Murdoch gave Thatcher and his other British protégés in mainstream politics massive succour and endorsement, and none of those who see the villain in him today could afford to ignore the four million to eight million print run of News of the World come election time, when the clueless Britishers needed to be told how to vote.

So what the heck if a few phones have to be hacked into, to obtain a few salacious scoops to keep the machine oiled till the next election, when you will once again need us?

A few innocent victims, especially those sweet little angels, fell into this, okay, but have we never heard of the “collateral damage” that we don’t ask for but must take in our stride in the pursuit of the greater good?

I have a strong feeling that the old Aussie reptile might have been tempted to throw all this at the Brits, saying: Not you; I know the likes of you and you don’t add up to much.
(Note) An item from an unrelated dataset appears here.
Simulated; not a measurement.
{"material": "amorphous Si₆₆Y₃₄ oxide", "family": "silicate, aluminate and oxynitride glasses", "design": {"Al": 0, "Mg": 0, "Sr": 0, "La": 0, "Y": 34, "Sc": 0, "Ta": 0, "Ti": 0, "nitrogen": 0}, "nominal_atomic_percent": {"Si": 23.32, "Y": 12.01, "O": 64.66}, "method": "One small cell of this glass, which a learned potential quenched from the melt. r²SCAN in the DFT code relaxed the atoms without spin, in a cell whose volume the potential had set, and HSE06 was run on the result. A gap lies between a cell's highest filled and lowest empty levels at Γ, so tail and defect states count. The formation energy is from the elements' crystals and O₂ and N₂ molecules, with no correction. The quench is many orders of magnitude faster than any real melt's, and the glass has no hydrogen or pores, so a deposited film may be denser or lighter. This composition may crystallise or unmix when it is really melted.", "check_against_measurements": "None of these values has been checked against measurements.", "atoms_in_the_cell": {"O": 53, "Si": 19, "Y": 10}, "shows_crystalline_order": false, "formation_energy_ev_per_atom": -3.205, "r2scan_gap_ev": 4.922, "hse06_gap_ev": 6.013, "relaxation": {"converged": true, "steps": 7, "energy_change_ev": -0.112, "largest_force_left_ev_per_angstrom": 0.016}, "structure_from_the_learned_potential": {"cubic_cell_side_angstrom": 10.487, "positions_angstrom": {"O": [[2.738, 2.036, 5.751], [0.46, 0.735, 9.598], [6.224, 2.927, 1.637], [1.901, 3.357, 3.619], [1.261, 2.541, 7.96], [7.109, 8.59, 4.047], [6.015, 9.5, 6.384], [1.418, 5.945, 8.465], [0.045, 1.597, 4.925], [5.179, 5.492, 1.158], [10.062, 0.085, 2.964], [0.872, 9.222, 0.56], [8.284, 7.829, 1.549], [9.227, 2.139, 8.182], [3.633, 1.459, 8.043], [7.167, 3.727, 8.716], [2.3, 8.113, 5.97], [7.703, 9.296, 8.481], [6.371, 4.388, 3.787], [6.386, 6.824, 9.538], [6.038, 0.162, 1.402], [9.427, 6.468, 9.301], [6.986, 1.255, 7.512], [8.768, 4.126, 5.617], [5.032, 6.48, 4.32], [3.732, 6.737, 9.702], [0.094, 9.43, 5.291], [1.431, 6.716, 0.419], [9.617, 6.179, 6.831], [2.64, 5.712, 3.024], [5.374, 10.185, 8.922], [5.43, 7.966, 1.096], [4.714, 9.511, 4.083], [2.863, 8.482, 2.08], [4.732, 1.839, 10.424], [6.125, 5.268, 6.401], [7.431, 1.504, 10.137], [0.391, 7.506, 2.527], [1.646, 0.015, 7.088], [0.362, 8.285, 7.748], [0.603, 5.358, 4.841], [7.864, 5.022, 1.793], [10.317, 3.1, 10.427], [8.448, 2.729, 3.061], [4.049, 2.19, 3.238], [8.747, 6.477, 4.269], [3.027, 10.329, 10.077], [2.106, 10.463, 3.925], [2.688, 4.424, 10.409], [1.82, 1.2, 1.36], [0.226, 4.601, 2.293], [6.931, 0.674, 4.607], [4.093, 4.094, 5.052]], "Si": [[1.478, 8.005, 1.446], [0.576, 0.236, 4.27], [2.35, 5.867, 9.818], [1.158, 9.053, 6.55], [0.023, 6.736, 8.115], [7.678, 2.234, 8.671], [3.235, 2.842, 4.477], [6.576, 10.136, 7.74], [5.413, 5.046, 5.007], [1.315, 4.916, 3.448], [7.311, 3.745, 2.582], [1.507, 0.152, 0.165], [6.191, 1.59, 0.714], [4.171, 0.714, 9.335], [9.509, 5.503, 5.3], [2.253, 1.51, 7.177], [6.191, 9.743, 4.747], [5.12, 6.712, 0.079], [0.105, 2.253, 9.092]], "Y": [[3.242, 7.715, 4.136], [3.754, 0.106, 2.439], [8.461, 2.048, 5.278], [6.617, 6.758, 2.741], [3.842, 3.922, 1.628], [9.213, 8.563, 3.508], [10.479, 2.385, 2.05], [7.094, 8.958, 0.062], [7.468, 5.682, 8.004], [9.627, 6.077, 1.009]]}}, "structure_relaxed_by_dft": {"cubic_cell_side_angstrom": 10.487, "positions_angstrom": {"O": [[2.767, 2.062, 5.766], [0.532, 0.687, 9.554], [6.24, 2.912, 1.626], [1.896, 3.359, 3.609], [1.232, 2.556, 7.943], [7.088, 8.589, 4.014], [6.045, 9.481, 6.379], [1.413, 5.99, 8.456], [0.026, 1.624, 4.966], [5.153, 5.473, 1.128], [10.064, 0.118, 2.972], [0.888, 9.227, 0.617], [8.288, 7.834, 1.538], [9.228, 2.046, 8.189], [3.579, 1.448, 8.087], [7.247, 3.71, 8.75], [2.224, 8.09, 5.969], [7.716, 9.338, 8.495], [6.399, 4.384, 3.776], [6.397, 6.799, 9.514], [6.032, 0.154, 1.414], [9.418, 6.491, 9.293], [6.953, 1.274, 7.517], [8.77, 4.175, 5.671], [5.07, 6.469, 4.324], [3.746, 6.733, 9.678], [0.047, 9.447, 5.292], [1.441, 6.735, 0.418], [9.63, 6.243, 6.816], [2.635, 5.71, 3.002], [5.376, 10.177, 8.915], [5.452, 7.934, 1.073], [4.707, 9.513, 4.118], [2.866, 8.465, 2.143], [4.744, 1.828, 10.406], [6.122, 5.201, 6.39], [7.432, 1.462, 10.146], [0.376, 7.482, 2.523], [1.639, 0.035, 7.041], [0.334, 8.343, 7.782], [0.608, 5.387, 4.817], [7.864, 5.027, 1.769], [10.303, 3.024, 10.418], [8.468, 2.741, 3.058], [4.041, 2.168, 3.243], [8.749, 6.492, 4.259], [3.073, 10.284, 10.131], [2.081, 0.021, 3.957], [2.636, 4.448, 10.401], [1.827, 1.199, 1.355], [0.23, 4.596, 2.278], [6.961, 0.667, 4.618], [4.081, 4.118, 4.994]], "Si": [[1.492, 7.993, 1.48], [0.546, 0.259, 4.292], [2.347, 5.899, 9.798], [1.117, 9.064, 6.546], [0.015, 6.784, 8.117], [7.687, 2.2, 8.683], [3.231, 2.843, 4.466], [6.58, 10.143, 7.738], [5.426, 5.029, 4.991], [1.307, 4.92, 3.439], [7.317, 3.743, 2.567], [1.546, 0.135, 0.17], [6.185, 1.573, 0.713], [4.171, 0.69, 9.343], [9.524, 5.535, 5.299], [2.235, 1.528, 7.175], [6.205, 9.745, 4.744], [5.135, 6.695, 0.05], [0.108, 2.192, 9.078]], "Y": [[3.269, 7.688, 4.199], [3.727, 0.098, 2.493], [8.455, 2.093, 5.29], [6.631, 6.748, 2.734], [3.782, 3.959, 1.613], [9.201, 8.589, 3.491], [0.005, 2.376, 2.055], [7.091, 8.972, 0.06], [7.48, 5.649, 7.968], [9.633, 6.096, 1.007]]}}, "run_times": ["a learned potential's quench at 7 K/ps in LAMMPS, 4 melts to a run, 4 runs (399 atoms): 4,053 to 4,132 s each on 4 vCPUs (AMD EPYC).", "a learned potential's quench of 6 small cells in LAMMPS (82 atoms): 306 s on 4 vCPUs (AMD EPYC).", "r²SCAN relaxation, 6 runs (82 atoms): 29 to 74 s each on 16 vCPUs (AMD EPYC, Intel Xeon).", "r²SCAN single point, 6 runs (82 atoms): 5 to 11 s each on 16 vCPUs (AMD EPYC, Intel Xeon).", "HSE06 single point, 6 runs (82 atoms): 17 to 32 s each on 16 vCPUs (AMD EPYC)."]}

But he restrained himself, sort of, and is resigned to seeing his personal ordeal through.

The presence of James, his son and emerging reptile, and especially his wife, Wendy, has helped matters somewhat, with Wendy having to coach her spoilt husband in etiquette and mitigating the full impact of the pie headed for the man’s face.

Something may have changed in the way powerful media empires ride over countries, peoples and societies, as long as they are in cahoots with the 10 Downing Streets of the world and the collateral damage they generate is acceptable. Or is it mere wishful thinking?